■ WHAT TO PRODUCE:
Copy out every line of the data exactly.

(AVAILABLE RECORDS)

Relaxed structures: Pd4CuSn

Films of Pd4CuSn were cut with (010) or (100) faces. Each has the bulk's composition, and bare surfaces. Indices refer to the conventional cell of the ordered crystal (C2/m). The in-plane lattice was held at the bulk's, and all atoms relaxed.

Pd4CuSn (C2/m), relaxed in PBEsol:
{"group": "C2/m", "cell": {"a": 4.652, "b": 8.585, "c": 4.632, "beta": 105.11}, "sites": [["Cu", "2a", 0, 0, 0], ["Pd", "4g", 0, 0.3361, 0], ["Pd", "4h", 0, 0.1605, 0.5], ["Sn", "2d", 0, 0.5, 0.5]]}

The (010) surface of Pd4CuSn (C2/m), 8.6 Å film, relaxed in r2SCAN:
12
Lattice="4.6242 0.0495 0 -1.1635 4.4976 0 0 0 20.1058" pbc="T T F"
Pd 0 0 6.522
Pd 1.73 2.274 6.516
Sn 2.312 0.025 7.862
Cu -0.582 2.249 7.91
Pd 0 0 9.302
Pd 1.73 2.274 9.272
Pd 2.312 0.025 10.834
Pd -0.582 2.249 10.803
Cu 0 0 12.196
Sn 1.73 2.274 12.243
Pd 2.312 0.025 13.59
Pd -0.582 2.249 13.584

The (010) surface of Pd4CuSn (C2/m), 8.6 Å film, relaxed in PBEsol:
12
Lattice="4.6315 0.0006 0 -1.2129 4.4914 0 0 0 20.1058" pbc="T T F"
Pd 0 0 6.582
Pd 1.709 2.246 6.573
Sn 2.316 0 7.894
Cu -0.606 2.246 7.949
Pd 0 0 9.33
Pd 1.709 2.246 9.296
Pd 2.316 0 10.81
Pd -0.606 2.246 10.776
Cu 0 0 12.157
Sn 1.709 2.246 12.212
Pd 2.316 0 13.533
Pd -0.606 2.246 13.524

The (100) surface of Pd4CuSn (C2/m), 9.0 Å film, relaxed in r2SCAN:
24
Lattice="8.7483 0 0 0 4.6242 0 0 0 19.7378" pbc="T T F"
Sn 0 1.587 6.394
Pd 2.99 1.582 6.524
Pd 5.758 1.582 6.524
Pd 1.435 3.888 6.56
Cu 4.374 3.873 6.562
Pd 7.314 3.888 6.56
Pd 1.382 1.091 8.726
Sn 4.374 1.082 8.743
Pd 7.366 1.091 8.726
Cu 0 3.387 8.742
Pd 2.957 3.401 8.766
Pd 5.791 3.401 8.766
Sn 0 0.513 10.995
Pd 2.992 0.504 11.012
Pd 5.756 0.504 11.012
Pd 1.417 2.818 10.972
Cu 4.374 2.832 10.996
Pd 7.331 2.818 10.972
Pd 1.384 0.013 13.214
Pd 7.364 0.013 13.214
Cu 0 2.347 13.176
Pd 2.94 2.332 13.178
Pd 5.809 2.332 13.178
Sn 4.374 0.008 13.344

The (100) surface of Pd4CuSn (C2/m), 9.0 Å film, relaxed in PBEsol:
24
Lattice="8.5852 0 0 0 4.6315 0 0 0 19.7378" pbc="T T F"
Sn 0 1.674 6.407
Pd 2.925 1.671 6.53
Pd 5.661 1.671 6.53
Pd 1.424 3.979 6.571
Cu 4.293 3.959 6.571
Pd 7.161 3.979 6.571
Pd 1.368 1.112 8.733
Sn 4.293 1.103 8.747
Pd 7.218 1.112 8.733
Cu 0 3.413 8.744
Pd 2.89 3.425 8.772
Pd 5.695 3.425 8.772
Sn 0 0.495 10.991
Pd 2.925 0.486 11.005
Pd 5.66 0.486 11.005
Pd 1.402 2.804 10.966
Cu 4.293 2.816 10.994
Pd 7.183 2.804 10.966
Cu 0 2.271 13.167
Pd 2.869 2.25 13.167
Pd 5.717 2.25 13.167
Pd 1.368 4.559 13.208
Pd 7.217 4.559 13.208
Sn 4.293 4.556 13.331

(End AVAILABLE RECORDS)

■ ANSWER FOR THE TASK:
Relaxed structures: Pd4CuSn

Films of Pd4CuSn were cut with (010) or (100) faces. Each has the bulk's composition, and bare surfaces. Indices refer to the conventional cell of the ordered crystal (C2/m). The in-plane lattice was held at the bulk's, and all atoms relaxed.

Pd4CuSn (C2/m), relaxed in PBEsol:
{"group": "C2/m", "cell": {"a": 4.652, "b": 8.585, "c": 4.632, "beta": 105.11}, "sites": [["Cu", "2a", 0, 0, 0], ["Pd", "4g", 0, 0.3361, 0], ["Pd", "4h", 0, 0.1605, 0.5], ["Sn", "2d", 0, 0.5, 0.5]]}

The (010) surface of Pd4CuSn (C2/m), 8.6 Å film, relaxed in r2SCAN:
12
Lattice="4.6242 0.0495 0 -1.1635 4.4976 0 0 0 20.1058" pbc="T T F"
Pd 0 0 6.522
Pd 1.73 2.274 6.516
Sn 2.312 0.025 7.862
Cu -0.582 2.249 7.91
Pd 0 0 9.302
Pd 1.73 2.274 9.272
Pd 2.312 0.025 10.834
Pd -0.582 2.249 10.803
Cu 0 0 12.196
Sn 1.73 2.274 12.243
Pd 2.312 0.025 13.59
Pd -0.582 2.249 13.584

The (010) surface of Pd4CuSn (C2/m), 8.6 Å film, relaxed in PBEsol:
12
Lattice="4.6315 0.0006 0 -1.2129 4.4914 0 0 0 20.1058" pbc="T T F"
Pd 0 0 6.582
Pd 1.709 2.246 6.573
Sn 2.316 0 7.894
Cu -0.606 2.246 7.949
Pd 0 0 9.33
Pd 1.709 2.246 9.296
Pd 2.316 0 10.81
Pd -0.606 2.246 10.776
Cu 0 0 12.157
Sn 1.709 2.246 12.212
Pd 2.316 0 13.533
Pd -0.606 2.246 13.524

The (100) surface of Pd4CuSn (C2/m), 9.0 Å film, relaxed in r2SCAN:
24
Lattice="8.7483 0 0 0 4.6242 0 0 0 19.7378" pbc="T T F"
Sn 0 1.587 6.394
Pd 2.99 1.582 6.524
Pd 5.758 1.582 6.524
Pd 1.435 3.888 6.56
Cu 4.374 3.873 6.562
Pd 7.314 3.888 6.56
Pd 1.382 1.091 8.726
Sn 4.374 1.082 8.743
Pd 7.366 1.091 8.726
Cu 0 3.387 8.742
Pd 2.957 3.401 8.766
Pd 5.791 3.401 8.766
Sn 0 0.513 10.995
Pd 2.992 0.504 11.012
Pd 5.756 0.504 11.012
Pd 1.417 2.818 10.972
Cu 4.374 2.832 10.996
Pd 7.331 2.818 10.972
Pd 1.384 0.013 13.214
Pd 7.364 0.013 13.214
Cu 0 2.347 13.176
Pd 2.94 2.332 13.178
Pd 5.809 2.332 13.178
Sn 4.374 0.008 13.344

The (100) surface of Pd4CuSn (C2/m), 9.0 Å film, relaxed in PBEsol:
24
Lattice="8.5852 0 0 0 4.6315 0 0 0 19.7378" pbc="T T F"
Sn 0 1.674 6.407
Pd 2.925 1.671 6.53
Pd 5.661 1.671 6.53
Pd 1.424 3.979 6.571
Cu 4.293 3.959 6.571
Pd 7.161 3.979 6.571
Pd 1.368 1.112 8.733
Sn 4.293 1.103 8.747
Pd 7.218 1.112 8.733
Cu 0 3.413 8.744
Pd 2.89 3.425 8.772
Pd 5.695 3.425 8.772
Sn 0 0.495 10.991
Pd 2.925 0.486 11.005
Pd 5.66 0.486 11.005
Pd 1.402 2.804 10.966
Cu 4.293 2.816 10.994
Pd 7.183 2.804 10.966
Cu 0 2.271 13.167
Pd 2.869 2.25 13.167
Pd 5.717 2.25 13.167
Pd 1.368 4.559 13.208
Pd 7.217 4.559 13.208
Sn 4.293 4.556 13.331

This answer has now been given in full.